Exercise prompt: Emit a verbatim copy of the lines running from the line with "doubtful | 0.24 | - |" through the end of the material below.

Input data:

BEGIN

Calculated properties

| compound | space group | system | functional | remark | net spin moment [μB/atom] | experiment |
|---|---|---|---|---|---|---|
| NiRu | P4/mmm | on the lattice of NiFe | WC | - | 0.00 | - |
| RbInCuN2 | P-4m2 | - | PBE+D2 | - | 0.00 | - |
| Fe3Sn | Fm-3m | - | PBE | - | 1.65 | Fe3Sn (P63/mmc): saturation moment per atom = 1.7 μB (single crystal, 2 K, SQUID magnetometry) |
| GdPtHgAg | F-43m | - | PBEsol | - | 1.78 | - |
| NiO | R-3m | +3.6% shear strain between [1-100] and [0001] | PBEsol | - | 0.00 | - |
| Li4Mn3CoO8 | P2 | - | PBE+U | - | 0.25 | - |
| CdMnPI | Cm | +2% (001) biaxial strain, out-of-plane dimension fixed | LDA | - | 0.00 | - |
| Cs2Co3HfF12 | R-3m | - | r2SCAN | - | 0.17 | - |
| Bi2RuFeO6 | Cm | - | revTPSS | - | 0.58 | - |
| VTe2 | - | sheet | PBE | doubtful | 0.24 | - |
| trirutile-type NiTa2O6 | - | FM | r2SCAN0 | - | 0.22 | - |
| cubic SrRuO3 | Pm-3m | at 2.5 GPa | HSE06 | - | 0.40 | SrRuO3 (orthorhombic perovskite, Pnma) at ambient pressure: saturation moment per atom = 0.28 μB |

END

Answer to the exercise:
| VTe2 | - | sheet | PBE | doubtful | 0.24 | - |
| trirutile-type NiTa2O6 | - | FM | r2SCAN0 | - | 0.22 | - |
| cubic SrRuO3 | Pm-3m | at 2.5 GPa | HSE06 | - | 0.40 | SrRuO3 (orthorhombic perovskite, Pnma) at ambient pressure: saturation moment per atom = 0.28 μB |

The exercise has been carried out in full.